- **Work to complete**
Return each line exactly as written. Begin with the first line of the entries and end with the line that has "gap 5.515 eV".

(Exercise data begins)

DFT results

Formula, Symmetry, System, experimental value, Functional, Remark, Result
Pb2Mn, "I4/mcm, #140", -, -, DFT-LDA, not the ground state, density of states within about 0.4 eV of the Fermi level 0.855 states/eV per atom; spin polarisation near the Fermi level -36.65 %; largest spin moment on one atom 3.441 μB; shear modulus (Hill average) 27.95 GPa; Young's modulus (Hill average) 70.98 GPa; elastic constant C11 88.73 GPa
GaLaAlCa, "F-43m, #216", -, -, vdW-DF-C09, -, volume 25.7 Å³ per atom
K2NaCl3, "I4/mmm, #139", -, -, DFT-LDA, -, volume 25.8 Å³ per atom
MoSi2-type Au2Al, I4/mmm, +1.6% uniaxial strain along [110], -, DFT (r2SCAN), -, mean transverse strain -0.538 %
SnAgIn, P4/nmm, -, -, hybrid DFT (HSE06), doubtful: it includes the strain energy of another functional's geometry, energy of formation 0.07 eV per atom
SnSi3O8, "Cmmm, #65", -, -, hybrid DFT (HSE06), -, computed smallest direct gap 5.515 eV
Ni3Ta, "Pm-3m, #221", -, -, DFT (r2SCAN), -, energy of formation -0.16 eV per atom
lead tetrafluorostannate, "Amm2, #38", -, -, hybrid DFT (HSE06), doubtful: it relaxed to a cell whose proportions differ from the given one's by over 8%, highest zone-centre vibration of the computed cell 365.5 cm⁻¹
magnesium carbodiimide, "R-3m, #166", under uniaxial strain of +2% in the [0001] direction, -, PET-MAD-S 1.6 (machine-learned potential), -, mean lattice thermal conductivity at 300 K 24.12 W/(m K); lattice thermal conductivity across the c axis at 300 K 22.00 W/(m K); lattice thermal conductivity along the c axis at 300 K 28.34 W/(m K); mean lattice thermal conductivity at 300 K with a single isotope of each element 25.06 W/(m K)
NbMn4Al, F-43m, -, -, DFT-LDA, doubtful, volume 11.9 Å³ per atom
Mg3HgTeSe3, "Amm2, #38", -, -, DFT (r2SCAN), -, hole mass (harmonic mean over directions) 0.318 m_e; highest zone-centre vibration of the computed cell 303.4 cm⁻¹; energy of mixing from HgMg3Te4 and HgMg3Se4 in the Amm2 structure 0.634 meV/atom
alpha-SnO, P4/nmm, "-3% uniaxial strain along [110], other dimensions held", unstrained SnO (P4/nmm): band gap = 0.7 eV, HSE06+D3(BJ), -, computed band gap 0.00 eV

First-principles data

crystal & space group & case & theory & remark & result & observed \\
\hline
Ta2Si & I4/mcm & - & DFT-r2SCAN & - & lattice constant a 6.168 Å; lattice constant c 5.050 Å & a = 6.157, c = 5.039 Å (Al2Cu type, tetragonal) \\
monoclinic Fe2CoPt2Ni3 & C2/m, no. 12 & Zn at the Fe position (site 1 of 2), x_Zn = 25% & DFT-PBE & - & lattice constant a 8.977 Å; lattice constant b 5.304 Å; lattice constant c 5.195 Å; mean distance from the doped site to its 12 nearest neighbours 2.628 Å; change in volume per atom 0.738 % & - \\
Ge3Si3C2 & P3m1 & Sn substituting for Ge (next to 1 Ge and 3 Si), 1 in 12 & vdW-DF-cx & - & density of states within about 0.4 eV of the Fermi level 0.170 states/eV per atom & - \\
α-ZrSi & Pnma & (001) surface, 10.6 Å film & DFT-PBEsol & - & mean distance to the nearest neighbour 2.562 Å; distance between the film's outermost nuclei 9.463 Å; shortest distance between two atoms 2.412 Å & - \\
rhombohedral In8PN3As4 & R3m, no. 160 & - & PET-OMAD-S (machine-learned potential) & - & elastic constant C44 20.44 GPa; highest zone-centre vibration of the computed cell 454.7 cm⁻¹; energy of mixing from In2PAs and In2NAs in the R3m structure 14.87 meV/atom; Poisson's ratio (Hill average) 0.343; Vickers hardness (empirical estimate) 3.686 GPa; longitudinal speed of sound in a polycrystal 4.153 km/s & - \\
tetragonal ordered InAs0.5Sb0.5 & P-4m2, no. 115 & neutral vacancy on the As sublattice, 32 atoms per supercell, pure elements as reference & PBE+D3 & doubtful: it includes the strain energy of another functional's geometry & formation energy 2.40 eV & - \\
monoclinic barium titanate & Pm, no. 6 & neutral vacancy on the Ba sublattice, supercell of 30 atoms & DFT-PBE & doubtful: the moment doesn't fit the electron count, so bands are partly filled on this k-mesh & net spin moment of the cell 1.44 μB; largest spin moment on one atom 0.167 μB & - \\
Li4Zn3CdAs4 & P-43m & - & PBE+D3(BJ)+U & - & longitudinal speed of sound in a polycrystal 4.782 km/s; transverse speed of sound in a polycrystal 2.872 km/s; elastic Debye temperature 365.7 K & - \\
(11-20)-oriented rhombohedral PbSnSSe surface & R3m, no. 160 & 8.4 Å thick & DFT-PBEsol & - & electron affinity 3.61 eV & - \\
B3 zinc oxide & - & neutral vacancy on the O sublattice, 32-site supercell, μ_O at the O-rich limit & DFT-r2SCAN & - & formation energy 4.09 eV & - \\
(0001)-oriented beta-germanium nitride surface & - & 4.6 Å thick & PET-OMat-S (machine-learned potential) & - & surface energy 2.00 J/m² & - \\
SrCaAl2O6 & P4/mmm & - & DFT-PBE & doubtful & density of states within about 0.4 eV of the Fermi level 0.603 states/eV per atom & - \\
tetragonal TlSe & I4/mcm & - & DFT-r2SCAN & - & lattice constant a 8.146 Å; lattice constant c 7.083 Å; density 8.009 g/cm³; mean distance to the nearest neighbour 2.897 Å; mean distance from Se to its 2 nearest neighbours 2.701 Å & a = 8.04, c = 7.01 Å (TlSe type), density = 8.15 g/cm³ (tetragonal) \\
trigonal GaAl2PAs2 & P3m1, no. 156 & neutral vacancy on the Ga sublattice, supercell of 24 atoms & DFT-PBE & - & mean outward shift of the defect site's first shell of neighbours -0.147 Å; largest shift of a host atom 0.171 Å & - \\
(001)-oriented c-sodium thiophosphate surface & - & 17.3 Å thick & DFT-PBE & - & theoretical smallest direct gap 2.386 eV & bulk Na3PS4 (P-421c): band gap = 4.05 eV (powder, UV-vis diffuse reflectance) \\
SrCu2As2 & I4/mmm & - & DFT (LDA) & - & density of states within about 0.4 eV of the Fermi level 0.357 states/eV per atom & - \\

(Exercise data ends)

- **Task output**
DFT results

Formula, Symmetry, System, experimental value, Functional, Remark, Result
Pb2Mn, "I4/mcm, #140", -, -, DFT-LDA, not the ground state, density of states within about 0.4 eV of the Fermi level 0.855 states/eV per atom; spin polarisation near the Fermi level -36.65 %; largest spin moment on one atom 3.441 μB; shear modulus (Hill average) 27.95 GPa; Young's modulus (Hill average) 70.98 GPa; elastic constant C11 88.73 GPa
GaLaAlCa, "F-43m, #216", -, -, vdW-DF-C09, -, volume 25.7 Å³ per atom
K2NaCl3, "I4/mmm, #139", -, -, DFT-LDA, -, volume 25.8 Å³ per atom
MoSi2-type Au2Al, I4/mmm, +1.6% uniaxial strain along [110], -, DFT (r2SCAN), -, mean transverse strain -0.538 %
SnAgIn, P4/nmm, -, -, hybrid DFT (HSE06), doubtful: it includes the strain energy of another functional's geometry, energy of formation 0.07 eV per atom
SnSi3O8, "Cmmm, #65", -, -, hybrid DFT (HSE06), -, computed smallest direct gap 5.515 eV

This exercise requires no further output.